Hi,
This has happened now. Out of an abundance of caution, the cluster
isn't going to be repooled right now, but rather tomorrow EU morning,
but it's otherwise fully operational. Deploys will be fully functional
again, so if anything breaks, please let us know in phabricator.
Related task is:
https://phabricator.wikimedia.org/T277191 is you care
to follow up the last few steps.
On Tue, Mar 16, 2021 at 10:31 AM Alexandros Kosiaris
<akosiaris(a)wikimedia.org> wrote:
Hello everyone,
TL;DR if you are not deploying services to the codfw kubernetes
cluster, you can safely skip this.
Long version:
After having tested twice our cluster reinitialization procedure, this
week we will be reinitializing our codfw kubernetes cluster. All
traffic will be drained from it beforehand and we expect no user
visible impact. However, for the duration of the process, the
kubernetes codfw cluster will be unavailable to deployers and thus
efforts to deploy to it will fail or worse, not have the expected
outcomes.

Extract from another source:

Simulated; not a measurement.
{"material": "amorphous SiO₂/largely crystalline HfO₂ with an oxide layer of 50% Rb and 50% Zr", "family": "dipole layers between amorphous silica and largely crystalline hafnia", "design": {"dopant": "Rb", "codopant": "Zr", "share": 50}, "added_cations_1e14_per_cm2": {"Rb": 3.63, "Zr": 3.63}, "method": "Learned potentials made this structure. NEP89 quenched the two films, and PET-MAD relaxed them, and then, with every mass set to 25 u, melted the middle of the stack at 5000 K, held it at 3200 K for 4.5 ps, cooled it to 1400 K in 9 ps and then to 100 K, and relaxed it. r²SCAN at 500 eV (PAW, Γ point, dipole correction) then relaxed it for up to 12 steps, towards 0.12 eV/Å. Atoms tagged 0 stayed where the potentials put them, and those tagged 2 moved as one body. The undoped stacks' and crystalline oxides' values were calculated beforehand in the DFT code, with the same PAW files. A threshold shift is the vacuum step of a blank, which is the same stack with a layer of HfO₂, less this stack's.", "check_against_measurements": "This method missed its check: for six elements, differences between mean shifts were 0.32 V off, where 0.25 was allowed and predicting no change gives 0.44. That supports a large change's direction, and not its size. The other quantities are unchecked. No measured shift was compared for Rb. No measured shift was compared for Zr.", "limits": "There is no silicon channel, gate metal or fixed charge, and the layer was put at the interface by hand. The potentials have no explicit long-range electrostatics. PET-MAD's energies favour large dipoles more than r²SCAN's do, so it probably exaggerates differences between layers. The slab's free faces can set its gap. The melt's height is fixed by an assumed volume for each oxide, which the added thickness mostly repeats.", "note": "This is one small glass. Its step scatters from glass to glass by 0.6 to 1.2 V, depending on the layer, so only the mean of many is a prediction. A state's shares are as the DFT code divides it among the atoms, and another division would give other shares.", "zero_of_the_shifts": "The blank only adds HfO₂ to HfO₂, which should shift nothing, yet its vacuum step lies 0.26 ± 0.05 V from that of the stack with no layer, for an unknown cause. So the zero of these shifts is unsure by about that much, and those from the blank were mostly more negative than the measured ones.", "threshold_shift_of_all_cells_V": {"mean": -1.13, "standard_error": 0.084, "cells": 127, "mean_from_the_stack_with_no_layer": -0.869}, "r2SCAN": {"vacuum_step_hafnia_less_silica_eV": 0.102, "slab_gap_eV": 4.146, "highest_filled_state_shares": {"Si": 0.0, "O": 0.95, "Hf": 0.05, "Zr": 0.0, "Rb": 0.0}, "lowest_empty_state_shares": {"Si": 0.29, "O": 0.67, "Hf": 0.0, "Zr": 0.0, "Rb": 0.03}, "threshold_shift_V": -2.077, "largest_force_left_eV_per_angstrom": 0.079, "dopants": {"Rb": {"effective_coordination_number": 6.71, "oxygen_bond_angstrom": 3.018, "share_of_its_oxygens_on_Si": 0.56, "share_of_its_oxygens_on_Hf": 0.41}, "Zr": {"effective_coordination_number": 4.87, "oxygen_bond_angstrom": 2.038, "share_of_its_oxygens_on_Si": 0.12, "share_of_its_oxygens_on_Hf": 0.82}}, "Si_O_Si_bridges": 47, "oxygens_on_one_Si": 3, "O_O_bonds": 0}, "structure_from_the_learned_potentials": {"cell_angstrom": [10.5, 10.5, 29.0], "elements": "Si Si O O O Si O Si Si O O Si O O Si O O O O O O Si O O Si Si Si Si O O O Si O O O O Si O Si O O O O O Si O O O Si O O Si O Si O O Si O O O Si O Si O O O O O Si O Si O O O O Hf O Hf O Hf O O Hf O Hf Hf O O Hf O O O Hf O Hf O Hf O O O Hf O Hf O Hf Hf O Hf O O O O O O O O O O O O Hf O O O O Hf Hf O O Hf O O O Hf Hf Hf O Hf O O Hf O O O O O Zr O O O Rb O Zr Rb Rb O O Zr Rb O Zr O", "tags": "011011000100011110110110101111011001110111111100100100111010000011000100212111112222122221121212211111221112212111212121221212121222212221112211111111111111111111", "positions_angstrom": [[5.265, 9.789, 6.072], [7.565, 5.767, 9.082], [1.489, 6.079, 13.223], [4.364, 3.748, 6.477], [8.653, 5.334, 10.212], [2.947, 5.366, 13.086], [2.082, 4.79, 7.128], [4.171, 7.804, 8.085], [0.012, 1.104, 6.799], [3.635, 9.563, 11.803], [4.382, 6.175, 7.805], [0.307, 8.926, 5.807], [2.952, 1.602, 7.282], [9.623, 1.421, 12.912], [9.228, 8.388, 11.226], [8.097, 3.529, 13.035], [6.731, 5.604, 12.175], [5.263, 8.869, 7.45], [10.074, 3.447, 11.265], [9.702, 9.891, 11.472], [6.665, 4.502, 8.598], [3.681, 7.921, 11.29], [1.791, 2.925, 9.027], [0.81, 10.486, 5.911], [0.074, 0.139, 12.625], [8.231, 9.89, 6.044], [1.02, 6.759, 11.815], [6.552, 7.059, 11.452], [2.829, 3.869, 12.438], [1.465, 0.695, 11.985], [0.596, 0.721, 8.297], [6.822, 3.966, 12.171], [0.039, 3.594, 13.996], [3.448, 6.298, 5.436], [4.139, 8.991, 5.146], [7.727, 8.143, 11.754], [2.9, 0.401, 11.339], [6.865, 3.127, 10.726], [2.056, 1.378, 8.615], [1.98, 7.911, 11.257], [9.311, 8.195, 9.626], [3.835, 4.659, 18.288], [6.562, 6.792, 9.843], [5.414, 3.449, 12.814], [10.141, 4.672, 10.203], [3.956, 1.595, 11.679], [1.498, 8.148, 5.016], [10.365, 4.466, 8.604], [9.655, 3.031, 12.792], [6.758, 9.815, 5.386], [2.825, 8.132, 7.227], [5.813, 3.482, 9.504], [8.307, 6.558, 7.897], [2.994, 7.885, 5.619], [4.022, 8.02, 9.659], [2.808, 0.471, 9.703], [4.134, 3.184, 11.81], [8.932, 0.849, 6.436], [10.054, 7.342, 12.106], [9.318, 9.075, 5.118], [3.603, 5.219, 6.697], [0.397, 2.699, 6.688], [4.455, 2.186, 7.084], [5.073, 0.924, 6.246], [4.489, 3.884, 10.36], [0.838, 5.638, 10.66], [5.297, 2.321, 8.482], [10.45, 8.149, 7.226], [1.056, 3.74, 7.797], [5.311, 7.965, 11.854], [9.045, 8.014, 8.055], [8.076, 9.159, 7.477], [2.087, 5.785, 23.924], [3.758, 10.048, 18.544], [9.082, 5.785, 23.92], [9.029, 8.684, 18.502], [7.256, 7.526, 18.209], [3.87, 6.106, 19.797], [3.686, 6.332, 12.013], [7.367, 0.866, 19.853], [9.076, 2.976, 23.98], [2.081, 0.535, 23.93], [0.334, 1.827, 23.558], [0.337, 0.573, 21.974], [9.047, 3.506, 18.655], [9.089, 9.664, 22.46], [9.087, 0.536, 23.932], [0.333, 3.299, 22.172], [3.834, 7.075, 23.556], [3.869, 2.065, 17.926], [5.558, 7.271, 20.059], [5.584, 8.225, 23.983], [7.301, 6.17, 19.87], [5.58, 0.534, 23.916], [2.087, 8.654, 18.663], [7.342, 0.568, 21.974], [2.085, 4.412, 22.453], [9.071, 4.731, 20.34], [2.136, 7.208, 20.107], [1.964, 9.913, 20.304], [5.706, 3.515, 18.544], [5.607, 9.965, 20.286], [9.08, 4.41, 22.454], [7.32, 5.821, 21.974], [0.324, 6.161, 19.871], [3.862, 0.939, 19.948], [2.247, 9.491, 16.431], [5.577, 4.415, 22.457], [2.087, 2.977, 23.981], [9.054, 7.241, 20.008], [2.084, 8.227, 23.982], [0.302, 10.063, 18.191], [0.393, 7.557, 18.31], [2.104, 1.973, 20.0], [7.339, 8.545, 22.171], [9.129, 1.981, 20.092], [5.58, 5.783, 23.935], [9.139, 9.946, 20.261], [3.822, 0.566, 21.969], [0.312, 2.288, 18.171], [5.585, 9.656, 22.453], [5.577, 2.975, 23.981], [2.133, 4.712, 20.316], [3.836, 8.542, 22.163], [7.371, 10.033, 18.369], [3.829, 1.826, 23.55], [0.163, 2.989, 15.915], [3.832, 3.289, 22.156], [5.558, 4.725, 20.281], [7.334, 7.074, 23.558], [0.337, 8.545, 22.161], [0.339, 5.822, 21.969], [7.327, 3.295, 22.162], [0.303, 0.827, 19.794], [0.337, 7.079, 23.552], [2.086, 9.663, 22.455], [3.839, 5.818, 21.972], [5.622, 8.765, 18.551], [9.054, 3.733, 16.592], [5.308, 9.675, 16.54], [7.33, 1.829, 23.552], [9.09, 8.225, 23.984], [5.542, 2.019, 20.022], [7.337, 4.805, 18.419], [7.363, 2.268, 18.332], [5.702, 3.712, 16.491], [0.24, 9.771, 15.92], [9.202, 8.718, 16.432], [1.996, 3.622, 16.489], [3.895, 1.738, 15.135], [4.067, 7.94, 14.765], [0.358, 9.689, 13.877], [3.784, 0.356, 16.612], [6.17, 10.294, 10.179], [7.841, 6.02, 15.782], [10.208, 1.119, 15.722], [3.675, 5.203, 14.513], [3.922, 3.599, 15.789], [7.324, 1.241, 15.711], [0.34, 4.767, 18.451], [2.025, 3.526, 18.638], [3.835, 7.55, 18.211]]}, "structure_after_r2SCAN": {"cell_angstrom": [10.5, 10.5, 29.0], "elements": "Si Si O O O Si O Si Si O O Si O O Si O O O O O O Si O O Si Si Si Si O O O Si O O O O Si O Si O O O O O Si O O O Si O O Si O Si O O Si O O O Si O Si O O O O O Si O Si O O O O Hf O Hf O Hf O O Hf O Hf Hf O O Hf O O O Hf O Hf O Hf O O O Hf O Hf O Hf Hf O Hf O O O O O O O O O O O O Hf O O O O Hf Hf O O Hf O O O Hf Hf Hf O Hf O O Hf O O O O O Zr O O O Rb O Zr Rb Rb O O Zr Rb O Zr O", "tags": "011011000100011110110110101111011001110111111100100100111010000011000100212111112222122221121212211111221112212111212121221212121222212221112211111111111111111111", "positions_angstrom": [[5.265, 9.789, 6.072], [7.533, 5.791, 9.078], [1.524, 6.265, 13.148], [4.364, 3.748, 6.477], [8.633, 5.396, 10.202], [2.981, 5.569, 12.966], [2.082, 4.79, 7.128], [4.171, 7.804, 8.085], [0.012, 1.104, 6.799], [3.645, 9.65, 11.802], [4.382, 6.175, 7.805], [0.307, 8.926, 5.807], [2.952, 1.602, 7.282], [9.651, 1.634, 12.911], [9.18, 8.486, 11.227], [8.078, 3.643, 13.007], [6.656, 5.64, 12.094], [5.263, 8.869, 7.45], [10.106, 3.57, 11.251], [9.562, 10.0, 11.575], [6.665, 4.502, 8.598], [3.656, 8.029, 11.244], [1.793, 2.926, 9.018], [0.81, 10.486, 5.911], [0.002, 0.292, 12.657], [8.231, 9.89, 6.044], [1.011, 6.914, 11.748], [6.489, 7.102, 11.406], [2.839, 4.022, 12.46], [1.397, 0.704, 11.935], [0.596, 0.721, 8.297], [6.796, 4.017, 12.143], [-0.007, 3.966, 13.927], [3.448, 6.298, 5.436], [4.139, 8.991, 5.146], [7.684, 8.162, 11.713], [2.858, 0.457, 11.345], [6.862, 3.14, 10.716], [2.056, 1.378, 8.615], [1.947, 8.09, 11.201], [9.304, 8.285, 9.623], [3.707, 5.59, 18.337], [6.517, 6.834, 9.792], [5.414, 3.477, 12.8], [10.136, 4.771, 10.182], [3.854, 1.681, 11.734], [1.498, 8.148, 5.016], [10.365, 4.466, 8.604], [9.661, 3.236, 12.789], [6.758, 9.815, 5.386], [2.825, 8.132, 7.227], [5.801, 3.486, 9.509], [8.307, 6.558, 7.897], [2.994, 7.885, 5.619], [4.012, 8.123, 9.625], [2.82, 0.504, 9.708], [4.101, 3.257, 11.845], [8.932, 0.849, 6.436], [10.052, 7.477, 12.101], [9.318, 9.075, 5.118], [3.603, 5.219, 6.697], [0.397, 2.699, 6.688], [4.455, 2.186, 7.084], [5.073, 0.924, 6.246], [4.477, 3.889, 10.359], [0.793, 5.804, 10.585], [5.297, 2.321, 8.482], [10.45, 8.149, 7.226], [1.056, 3.74, 7.797], [5.27, 8.013, 11.845], [9.045, 8.014, 8.055], [8.076, 9.159, 7.477], [1.949, 6.851, 23.952], [3.639, 10.978, 18.598], [8.944, 6.851, 23.948], [8.869, 9.678, 18.596], [7.119, 8.496, 18.289], [3.719, 7.079, 19.842], [3.606, 6.387, 11.723], [7.228, 1.883, 19.883], [8.938, 4.041, 24.008], [1.943, 1.6, 23.958], [0.195, 2.892, 23.586], [0.199, 1.639, 22.002], [8.926, 4.498, 18.632], [8.951, 10.73, 22.488], [8.949, 1.602, 23.959], [0.195, 4.365, 22.199], [3.696, 8.141, 23.584], [3.713, 2.946, 17.805], [5.408, 8.27, 20.123], [5.446, 9.29, 24.011], [7.171, 7.155, 19.906], [5.442, 1.6, 23.944], [1.933, 9.629, 18.751], [7.204, 1.633, 22.001], [1.947, 5.478, 22.48], [8.94, 5.747, 20.341], [1.981, 8.22, 20.188], [1.836, 10.964, 20.334], [5.61, 4.524, 18.551], [5.469, 11.005, 20.328], [8.942, 5.476, 22.482], [7.182, 6.887, 22.002], [0.183, 7.141, 19.897], [3.719, 1.934, 19.956], [2.102, 10.268, 16.537], [5.439, 5.48, 22.484], [1.949, 4.043, 24.008], [8.926, 8.255, 20.074], [1.946, 9.293, 24.01], [0.16, 11.007, 18.252], [0.257, 8.516, 18.33], [1.982, 3.004, 19.976], [7.201, 9.611, 22.199], [9.018, 3.012, 20.083], [5.442, 6.848, 23.962], [8.988, 10.993, 20.297], [3.684, 1.631, 21.996], [0.196, 3.23, 18.127], [5.447, 10.722, 22.481], [5.439, 4.041, 24.008], [1.978, 5.728, 20.319], [3.697, 9.607, 22.191], [7.207, 11.017, 18.425], [3.691, 2.891, 23.578], [0.062, 3.75, 15.941], [3.693, 4.355, 22.183], [5.45, 5.748, 20.294], [7.196, 8.14, 23.586], [0.199, 9.611, 22.189], [0.201, 6.888, 21.997], [7.189, 4.361, 22.189], [0.176, 1.839, 19.81], [0.199, 8.144, 23.58], [1.948, 10.729, 22.482], [3.701, 6.884, 22.0], [5.488, 9.722, 18.64], [8.986, 4.624, 16.54], [5.165, 10.385, 16.588], [7.192, 2.894, 23.58], [8.951, 9.291, 24.011], [5.376, 3.041, 19.996], [7.235, 5.796, 18.415], [7.244, 3.25, 18.343], [5.579, 4.628, 16.513], [0.093, 10.513, 16.005], [8.966, 9.642, 16.535], [1.861, 4.559, 16.434], [3.812, 2.397, 15.114], [3.569, 8.146, 15.41], [0.266, 9.997, 14.016], [3.664, 1.082, 16.612], [6.195, 10.416, 10.392], [7.679, 6.963, 15.854], [10.133, 1.854, 15.726], [3.775, 5.61, 14.35], [3.82, 4.21, 15.859], [7.216, 1.984, 15.804], [0.206, 5.744, 18.45], [1.882, 4.531, 18.612], [3.667, 8.471, 18.275]]}, "run_times": ["melt and quench of 2 cells with the learned potential PET-MAD, 64 runs (162 atoms): 2,123 to 4,220 s each on 4 vCPUs (AMD EPYC, Intel Xeon).", "r²SCAN relaxation, 127 runs (162 atoms): 100 to 1,238 s each on 16 vCPUs (AMD EPYC, Intel Xeon).", "HSE06 single point, 4 runs (162 atoms): 411 to 592 s each on 16 vCPUs (AMD EPYC)."]}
2.508711, 3.998875], [4.116577, 0.231908, 4.733985], [5.699514, 2.780143, 15.157795], [4.00035, 0.510089, 15.14574], [5.722436, 5.724159, 13.880685], [4.037309, 3.488652, 13.132092], [5.718588, 1.224388, 12.607888], [4.06439, 6.433121, 11.753693], [5.726182, 4.19886, 10.988902], [4.070669, 1.950893, 10.303877], [5.728279, -0.263237, 9.542218], [4.107566, 4.909807, 8.617724], [5.733407, 2.626039, 8.135989], [4.080158, 0.338972, 7.373977], [5.751229, 5.50975, 6.034158], [4.101971, 3.185568, 6.059556], [8.936215, 5.704927, 16.475029], [7.358736, 3.426489, 17.170065], [8.974536, 1.176379, 17.767446], [7.325129, -0.995167, 18.596505], [8.955527, 4.148528, 19.364918], [7.320453, 1.920571, 20.060629], [8.966752, -0.278405, 20.800626], [7.424468, 6.218157, 0.417691], [9.079353, 4.030822, 1.143775], [7.425757, 1.806913, 1.847864], [9.074418, 6.940698, 2.622278], [7.419071, 4.774439, 3.475041], [9.073267, 2.513711, 4.007621], [7.431003, 0.232445, 4.734882], [9.207804, 2.826078, 15.032421], [7.393217, 0.509159, 15.141282], [9.132625, 5.707787, 13.838206], [7.396152, 3.490953, 13.129927], [9.091005, 1.206218, 12.597978], [7.381944, 6.43302, 11.756483], [8.966, 4.234852, 10.846407], [7.382968, 1.9511, 10.305831], [9.024165, -0.280017, 9.519487], [7.360595, 4.910458, 8.616025], [9.034783, 2.629692, 8.143737], [7.367559, 0.334982, 7.375211], [9.052968, 5.513249, 6.041245], [7.397427, 3.181552, 6.05903]]}}, {"cell": "Σ5(210) tilt boundary with one Zn", "site": "interstitial, 10 neighbours at 2.52–3.20 Å and the next at 4.00", "energy_from_the_grain_eV": -0.516, "k_mesh": [3, 5, 2], "energy_eV": -838634.5385890714, "stress_GPa": [[-1.2267, -0.0014, -0.2041], [-0.0014, 0.1768, -0.2868], [-0.2041, -0.2868, -1.1646]], "total_site_moment_bohr_magnetons": 0.0, "start_made_by": "relaxation in the learned potential PET-OMat", "start_angstrom": {"symbols": ["Ta", "Ta", "Ta", "Ta", "Ta", "Ta", "Ta", "Ta", "Ta", "Ta", "Ta", "Ta", "Ta", "Ta", "Ta", "Ta", "Ta", "Ta", "Ta", "Ta", "Ta", "Ta", "Ta", "Ta", "Ta", "Ta", "Ta", "Ta", "Ta", "Ta", "Ta", "Ta", "Ta", "Ta", "Ta", "Ta", "Ta", "Ta", "Ta", "Ta", "Ta", "Ta", "Ta", "Ta", "Ta", "Ta", "Ta", "Ta", "Ta", "Ta", "Ta", "Ta", "Ta", "Ta", "Ta", "Ta", "Ta", "Ta", "Ta", "Ta", "Ta", "Ta", "Ta", "Ta", "Ta", "Ta", "Ta", "Ta", "Ta", "Ta", "Ta", "Ta", "Ta", "Ta", "Ta", "Ta", "Ta", "Ta", "Ta", "Ta", "Ta", "Ta", "Ta", "Ta", "Zn"], "cell": [[9.9156, 0.0, 0.0], [0.0, 7.390652, 0.0], [-0.110173, -1.354953, 21.16825]], "positions": [[2.341586, 5.747015, 16.485121], [0.710021, 3.443422, 17.216242], [2.366936, 1.173415, 17.722687], [0.701828, -1.002853, 18.584068], [2.351086, 4.115508, 19.350639], [0.697633, 1.879735, 20.045093], [2.347205, -0.311365, 20.774619], [0.79715, 6.162262, 0.382108], [2.447526, 3.956974, 1.111182], [0.792873, 1.732656, 1.821929], [2.47977, 6.843827, 2.539956], [0.781514, 4.698914, 3.445284], [2.437574, 2.428659, 3.983039], [0.903669, 0.110874, 4.612691], [2.385884, 2.845309, 15.169656], [0.73615, 0.531592, 15.138406], [2.411243, 5.783143, 13.882119], [0.767942, 3.545223, 13.107933], [2.409558, 1.272789, 12.626957], [0.741086, 6.485741, 11.743445], [2.430369, 4.271489, 10.963715], [0.781448, 1.998263, 10.315775], [2.471587, -0.225548, 9.723763], [0.807196, 4.97615, 8.609703], [2.466767, 2.719947, 8.182703], [1.36856, 0.22394, 7.38358], [2.49073, 5.388052, 5.855253], [0.800061, 3.181352, 6.06746], [5.64996, 5.745601, 16.485099], [4.019526, 3.440898, 17.211744], [5.675335, 1.173397, 17.722562], [4.009653, -1.003075, 18.583383], [5.660027, 4.115575, 19.350587], [4.005105, 1.879654, 20.037166], [5.655908, -0.311487, 20.774715], [4.107218, 6.161163, 0.3711], [5.764365, 3.956932, 1.1115], [4.1002, 1.745207, 1.812307], [5.712858, 6.842818, 2.539176], [4.099278, 4.665275, 3.407515], [5.745139, 2.426321, 3.984926], [4.067925, 0.135255, 4.76571], [5.715182, 2.843912, 15.1699], [4.050137, 0.517779, 15.135367], [5.766829, 5.782308, 13.882724], [4.079578, 3.543379, 13.140006], [5.747162, 1.272577, 12.627027], [4.085531, 6.484698, 11.853448], [5.745956, 4.271238, 10.962457], [4.093219, 2.049611, 10.374848], [5.718571, -0.225729, 9.720214], [4.090934, 5.015259, 8.586301], [5.734684, 2.72274, 8.18213], [4.11951, 0.354671, 7.517353], [5.700732, 5.389083, 5.856271], [4.095112, 3.01524, 6.066261], [8.95443, 5.750622, 16.468937], [7.327425, 3.446884, 17.216285], [8.978172, 1.173381, 17.723609], [7.317456, -1.00296, 18.584001], [8.963445, 4.117032, 19.357144], [7.31221, 1.879735, 20.045156], [8.959136, -0.315654, 20.773673], [7.417798, 6.162023, 0.381863], [9.063481, 3.9675, 1.124533], [7.40637, 1.732315, 1.822575], [9.054227, 6.863021, 2.570951], [7.416962, 4.697917, 3.446322], [9.04944, 2.399248, 3.981615], [7.235883, 0.107791, 4.610193], [9.00566, 2.86689, 15.161518], [7.364669, 0.529091, 15.137326], [9.04848, 5.792142, 13.845842], [7.391703, 3.54556, 13.1048], [9.035745, 1.281619, 12.598494], [7.427048, 6.484539, 11.743166], [9.046565, 4.261822, 10.917003], [7.403789, 1.997851, 10.31521], [9.052354, -0.214888, 9.326265], [7.378716, 4.97723, 8.608339], [9.058326, 2.651305, 8.197334], [6.870774, 0.229367, 7.380795], [9.053379, 5.517599, 6.058285], [7.392064, 3.183822, 6.067708], [9.055901, 0.925605, 6.311321]]}, "relaxed_by_dft_angstrom": {"symbols": ["Ta", "Ta", "Ta", "Ta", "Ta", "Ta", "Ta", "Ta", "Ta", "Ta", "Ta", "Ta", "Ta", "Ta", "Ta", "Ta", "Ta", "Ta", "Ta", "Ta", "Ta", "Ta", "Ta", "Ta", "Ta", "Ta", "Ta", "Ta", "Ta", "Ta", "Ta", "Ta", "Ta", "Ta", "Ta", "Ta", "Ta", "Ta", "Ta", "Ta", "Ta", "Ta", "Ta", "Ta", "Ta", "Ta", "Ta", "Ta", "Ta", "Ta", "Ta", "Ta", "Ta", "Ta", "Ta", "Ta", "Ta", "Ta", "Ta", "Ta", "Ta", "Ta", "Ta", "Ta", "Ta", "Ta", "Ta", "Ta", "Ta", "Ta", "Ta", "Ta", "Ta", "Ta", "Ta", "Ta", "Ta", "Ta", "Ta", "Ta", "Ta", "Ta", "Ta", "Ta", "Zn"], "cell": [[9.9156, 0.0, 0.0], [0.0, 7.390652, 0.0], [-0.110173, -1.354953, 21.16825]], "positions": [[2.355267, 5.678107, 16.455706], [0.717655, 3.392355, 17.243671], [2.371653, 1.130735, 17.728755], [0.708148, -1.039198, 18.563296], [2.361687, 4.098345, 19.361289], [0.706476, 1.858133, 20.050948], [2.359025, -0.336276, 20.767017], [0.808085, 6.156048, 0.382949], [2.457563, 3.949843, 1.114198], [0.805475, 1.722129, 1.8115], [2.493855, 6.83696, 2.545957], [0.79922, 4.689298, 3.449721], [2.46116, 2.434448, 3.950639], [0.935091, 0.103954, 4.632784], [2.380641, 2.853835, 15.182112], [0.731548, 0.540207, 15.179523], [2.399536, 5.838176, 13.855101], [0.747202, 3.602677, 13.140818], [2.396862, 1.323479, 12.626202], [0.726528, 6.530488, 11.718981], [2.409555, 4.310571, 10.981083], [0.766331, 2.04775, 10.324633], [2.467739, -0.186034, 9.718529], [0.800756, 5.008977, 8.597058], [2.471511, 2.768648, 8.23746], [1.310939, 0.292262, 7.404208], [2.496112, 5.312018, 5.832607], [0.819778, 3.055936, 6.092405], [5.668137, 5.675536, 16.453373], [4.023616, 3.390503, 17.239501], [5.675457, 1.132269, 17.730135], [4.019326, -1.036423, 18.563614], [5.669202, 4.099148, 19.360331], [4.013963, 1.855471, 20.039655], [5.667331, -0.336466, 20.764444], [4.11873, 6.152466, 0.369258], [5.777808, 3.949918, 1.11187], [4.115999, 1.725059, 1.796371], [5.730128, 6.834716, 2.537256], [4.109545, 4.646682, 3.409596], [5.759257, 2.432594, 3.947485], [4.112768, 0.119449, 4.733635], [5.708923, 2.851958, 15.181875], [4.043578, 0.524034, 15.189082], [5.741117, 5.839269, 13.854075], [4.06385, 3.598691, 13.165935], [5.731649, 1.322179, 12.628049], [4.069698, 6.527792, 11.835742], [5.734049, 4.311313, 10.977673], [4.075605, 2.087819, 10.3967], [5.687882, -0.184055, 9.709181], [4.080687, 5.037706, 8.577451], [5.699795, 2.770209, 8.239405], [4.075649, 0.341861, 7.470449], [5.704304, 5.312962, 5.830538], [4.102834, 2.917996, 6.072243], [8.975039, 5.681566, 16.422343], [7.330387, 3.394221, 17.2441], [8.982782, 1.133773, 17.732896], [7.330824, -1.036391, 18.556532], [8.972793, 4.097257, 19.361185], [7.322137, 1.858468, 20.050131], [8.970249, -0.335773, 20.765012], [7.432283, 6.154705, 0.380041], [9.076661, 3.957536, 1.131085], [7.428903, 1.722071, 1.809648], [9.074812, 6.863836, 2.569545], [7.424773, 4.687289, 3.44665], [9.068203, 2.43685, 3.94826], [7.282507, 0.095573, 4.611624], [9.000067, 2.872055, 15.177422], [7.356745, 0.533806, 15.202652], [9.025755, 5.874849, 13.797592], [7.378704, 3.603142, 13.138064], [9.021215, 1.344537, 12.601276], [7.410415, 6.529089, 11.715885], [9.030257, 4.308593, 10.920054], [7.383714, 2.048318, 10.324843], [9.031641, -0.178832, 9.319825], [7.362772, 5.014141, 8.592111], [9.041419, 2.707051, 8.232981], [6.840147, 0.303743, 7.377074], [9.058835, 5.478172, 5.997442], [7.374927, 3.061567, 6.090748], [9.046941, 0.909456, 6.306094]]}}], "run_times": ["r²SCAN equation of state in the DFT code (1 atoms): 13 s on 16 vCPUs (Intel Xeon).", "vibrations with the learned potential PET-OMat (128 atoms): 99 s on 16 vCPUs (AMD EPYC).", "search for sites, and vibrations, with the learned potential PET-OMat, 4 runs (80 to 128 atoms): 109 to 214 s each on 16 vCPUs (AMD EPYC).", "r²SCAN relaxation, 13 runs (80 to 128 atoms): 41 to 1,481 s each on 16 vCPUs (AMD EPYC, Intel Xeon).", "search for the boundary's structure with the learned potential PET-OMat, 3 runs (80 to 108 atoms): 35 to 61 s each on 16 vCPUs (AMD EPYC)."]}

This is normal until SRE serviceops announces that the
cluster is fully operational again.
SRE service-ops will be deploying all services before marking the
cluster as usable and pooling traffic back to it, so there will be no
need for deployers to re-deploy their services.
For your convenience the list of services that are currently deployed
on that cluster is: apertium api-gateway blubberoid changeprop
changeprop-jobqueue citoid cxserver echostore eventgate-analytics
eventgate-analytics-external eventgate-logging-external eventgate-main
eventstreams eventstreams-internal linkrecommendation mathoid
mobileapps proton push-notifications recommendation-api sessionstore
similar-users termbox wikifeeds zotero
Regards,
--
Alexandros Kosiaris
Principal Site Reliability Engineer
Wikimedia Foundation
--
Alexandros Kosiaris
Principal Site Reliability Engineer
Wikimedia Foundation